Improving Techniques of Automatic Speech Recognition and Transfer Learning using Documentary
By Shinji Watanabe and Lori Levin
State-of-the-art automatic speech recognition (ASR) depends upon the existence of a corpus of material (audio recordings with time-coded transcriptions) and the application of artificial intelligence systems that utilize neural networks to replicate humans learning by interpreting raw data. This present project employs what is called an "end-to-end neural network." Effectively, the artificial neural network is presented with input data (the acoustic speech signal) and a prepared the end result (a transcription) and learns to achieve the same result. To accomplish this, the original corpus is divided into training (~ 80%), validation (~10%), and test (~10%) sets. For endangered language documentation the goal is not simply accuracy of the ASR system but also the reduction of human effort to achieve highly accurate time-coded transcriptions that will be archived as a permanent record of target language. The project team has already developed a highly accurate system for one phonologically difficult tonal language (character error rate <8%) and reduced the human effort required to produce an accurate time-coded transcription by > 75% (from 40 hours needed by a human starting from scratch to 9 hours needed by a human proofing a transcription generated by ASR).

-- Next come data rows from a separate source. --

Relaxed structures: CaLaRu2Sn2

In CaLaRu2Sn2, a fraction x of the Ru atoms was replaced by Ir. Every composition used one cell of 12 atoms with 4 of these sites, and the atoms and the lattice relaxed.

CaLaRu2Sn2 (P4mm), relaxed in optB88-vdW (VASP):
{"group": "P4mm", "cell": {"a": 4.603, "c": 6.937}, "sites": [["Ca", "1b", 0.5, 0.5, 0.9966], ["La", "1a", 0, 0, 0.4057], ["Ru", "2c", 0, 0.5, 0.7015], ["Sn", "1a", 0, 0, 0.9073], ["Sn", "1b", 0.5, 0.5, 0.4966]]}

CaLaRu2Sn2 (P4mm), relaxed in r2SCAN+rVV10+SOC (our DFT code):
{"group": "P4mm", "cell": {"a": 4.571, "c": 6.932}, "sites": [["Ca", "1a", 0, 0, 0.9987], ["La", "1b", 0.5, 0.5, 0.4039], ["Ru", "2c", 0, 0.5, 0.7016], ["Sn", "1a", 0, 0, 0.5009], ["Sn", "1b", 0.5, 0.5, 0.9026]]}

CaLaRu2Sn2 (P4mm), relaxed in r2SCAN-L (VASP):
{"group": "P4mm", "cell": {"a": 4.605, "c": 6.949}, "sites": [["Ca", "1b", 0.5, 0.5, 0.997], ["La", "1a", 0, 0, 0.4053], ["Ru", "2c", 0, 0.5, 0.7015], ["Sn", "1a", 0, 0, 0.9052], ["Sn", "1b", 0.5, 0.5, 0.4986]]}

Ca2La2IrRu3Sn4 (Fmm2), relaxed in PBEsol (our DFT code):
{"group": "Fmm2", "cell": {"a": 9.012, "b": 9.042, "c": 13.935}, "sites": [["Ca", "8d", 0.2481, 0, 0.7498], ["Ir", "4a", 0, 0, 0.8985], ["La", "8c", 0, 0.2495, 0.549], ["Ru", "4a", 0, 0, 0.4008], ["Ru", "8b", 0.25, 0.25, 0.4], ["Sn", "8c", 0, 0.2465, 0.2953], ["Sn", "8d", 0.2487, 0, 0.5017]]}

Ca2La2IrRu3Sn4 (Fmm2), relaxed in r2SCAN+rVV10+SOC (our DFT code):
{"group": "Fmm2", "cell": {"a": 9.077, "b": 9.099, "c": 13.976}, "sites": [["Ca", "8d", 0.2483, 0, 0.7503], ["Ir", "4a", 0, 0, 0.8983], ["La", "8c", 0, 0.2497, 0.5496], ["Ru", "4a", 0, 0, 0.4003], ["Ru", "8b", 0.25, 0.25, 0.3996], ["Sn", "8c", 0, 0.2468, 0.2962], ["Sn", "8d", 0.2485, 0, 0.5004]]}

CaLaIrRuSn2 (Pmm2), relaxed in r2SCAN (our DFT code):
{"group": "Pmm2", "cell": {"a": 4.519, "b": 4.549, "c": 7.095}, "sites": [["Ca", "1a", 0, 0, 0.9984], ["Ir", "1c", 0.5, 0, 0.7013], ["La", "1d", 0.5, 0.5, 0.3999], ["Ru", "1b", 0, 0.5, 0.6997], ["Sn", "1a", 0, 0, 0.499], ["Sn", "1d", 0.5, 0.5, 0.9109]]}

CaLaIrRuSn2 (Pmm2), relaxed in PBEsol (our DFT code):
{"group": "Pmm2", "cell": {"a": 4.463, "b": 4.502, "c": 7.034}, "sites": [["Ca", "1a", 0, 0, 0.0016], ["Ir", "1c", 0.5, 0, 0.7012], ["La", "1d", 0.5, 0.5, 0.3992], ["Ru", "1b", 0, 0.5, 0.6988], ["Sn", "1a", 0, 0, 0.4946], ["Sn", "1d", 0.5, 0.5, 0.9138]]}

CaLaIrRuSn2 (Pmm2), relaxed in optB88-vdW (VASP):
{"group": "Pmm2", "cell": {"a": 4.531, "b": 4.57, "c": 7.053}, "sites": [["Ca", "1a", 0, 0, 0.9984], ["Ir", "1c", 0.5, 0, 0.7018], ["La", "1d", 0.5, 0.5, 0.4003], ["Ru", "1b", 0, 0.5, 0.6995], ["Sn", "1a", 0, 0, 0.4924], ["Sn", "1d", 0.5, 0.5, 0.9169]]}

CaLaIrRuSn2 (Pmm2), relaxed in r2SCAN+rVV10+SOC (our DFT code):
{"group": "Pmm2", "cell": {"a": 4.497, "b": 4.527, "c": 7.057}, "sites": [["Ca", "1c", 0.5, 0, 0.0002], ["Ir", "1a", 0, 0, 0.7015], ["La", "1b", 0, 0.5, 0.3982], ["Ru", "1d", 0.5, 0.5, 0.6999], ["Sn", "1b", 0, 0.5, 0.9121], ["Sn", "1c", 0.5, 0, 0.4972]]}

CaLaIrRuSn2 (Pmm2), relaxed in r2SCAN-L (VASP):
{"group": "Pmm2", "cell": {"a": 4.532, "b": 4.566, "c": 7.062}, "sites": [["Ca", "1a", 0, 0, 0.9993], ["Ir", "1c", 0.5, 0, 0.7017], ["La", "1d", 0.5, 0.5, 0.3986], ["Ru", "1b", 0, 0.5, 0.6999], ["Sn", "1a", 0, 0, 0.4952], ["Sn", "1d", 0.5, 0.5, 0.9146]]}

CaLaIrRuSn2 (Pmm2), relaxed in HSE06 (our DFT code):
{"group": "Pmm2", "cell": {"a": 4.509, "b": 4.532, "c": 7.096}, "sites": [["Ca", "1a", 0, 0, 0.0002], ["Ir", "1c", 0.5, 0, 0.7009], ["La", "1d", 0.5, 0.5, 0.3986], ["Ru", "1b", 0, 0.5, 0.7], ["Sn", "1a", 0, 0, 0.5018], ["Sn", "1d", 0.5, 0.5, 0.9078]]}

Ca2La2Ir3RuSn4 (Fmm2), relaxed in PBEsol (our DFT code):
{"group": "Fmm2", "cell": {"a": 8.882, "b": 8.922, "c": 14.216}, "sites": [["Ca", "8c", 0, 0.2472, 0.7487], ["Ir", "4a", 0, 0, 0.8995], ["Ir", "8b", 0.25, 0.25, 0.3997], ["La", "8d", 0.2488, 0, 0.0518], ["Ru", "4a", 0, 0, 0.4013], ["Sn", "8c", 0, 0.2476, 0.5038], ["Sn", "8d", 0.246, 0, 0.291]]}

Ca2La2Ir3RuSn4 (Fmm2), relaxed in r2SCAN+rVV10+SOC (our DFT code):
{"group": "Fmm2", "cell": {"a": 8.942, "b": 8.973, "c": 14.265}, "sites": [["Ca", "8c", 0, 0.2474, 0.7494], ["Ir", "4a", 0, 0, 0.8995], ["Ir", "8b", 0.25, 0.25, 0.3995], ["La", "8d", 0.2484, 0, 0.0521], ["Ru", "4a", 0, 0, 0.4006], ["Sn", "8c", 0, 0.2472, 0.5025], ["Sn", "8d", 0.2464, 0, 0.2917]]}

CaLaIr2Sn2 (P4mm), relaxed in r2SCAN (our DFT code):
{"group": "P4mm", "cell": {"a": 4.462, "c": 7.253}, "sites": [["Ca", "1b", 0.5, 0.5, 0.9999], ["Ir", "2c", 0, 0.5, 0.7005], ["La", "1a", 0, 0, 0.3942], ["Sn", "1a", 0, 0, 0.9196], ["Sn", "1b", 0.5, 0.5, 0.4945]]}

CaLaIr2Sn2 (P4mm), relaxed in PBEsol (our DFT code):
{"group": "P4mm", "cell": {"a": 4.414, "c": 7.187}, "sites": [["Ca", "1b", 0.5, 0.5, 0.0033], ["Ir", "2c", 0, 0.5, 0.7002], ["La", "1a", 0, 0, 0.3929], ["Sn", "1a", 0, 0, 0.9224], ["Sn", "1b", 0.5, 0.5, 0.4902]]}

CaLaIr2Sn2 (P4mm), relaxed in optB88-vdW (VASP):
{"group": "P4mm", "cell": {"a": 4.489, "c": 7.199}, "sites": [["Ca", "1a", 0, 0, 0.9996], ["Ir", "2c", 0, 0.5, 0.7005], ["La", "1b", 0.5, 0.5, 0.395], ["Sn", "1a", 0, 0, 0.4875], ["Sn", "1b", 0.5, 0.5, 0.9259]]}

CaLaIr2Sn2 (P4mm), relaxed in r2SCAN+rVV10+SOC (our DFT code):
{"group": "P4mm", "cell": {"a": 4.44, "c": 7.218}, "sites": [["Ca", "1a", 0, 0, 0.0019], ["Ir", "2c", 0, 0.5, 0.7005], ["La", "1b", 0.5, 0.5, 0.3929], ["Sn", "1a", 0, 0, 0.4925], ["Sn", "1b", 0.5, 0.5, 0.9208]]}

For this project the same team will explore ASR strategies for a morphologically complex agglutinative language in the hope of achieving the same degree of accuracy and reduction in human effort. This project will also address another challenge for state-of-the-art ASR: The transfer of an effective system developed for one language to low-resource, virtually undocumented related languages. Should the project be successful it will serve as a model for similar efforts with other languages and language groups.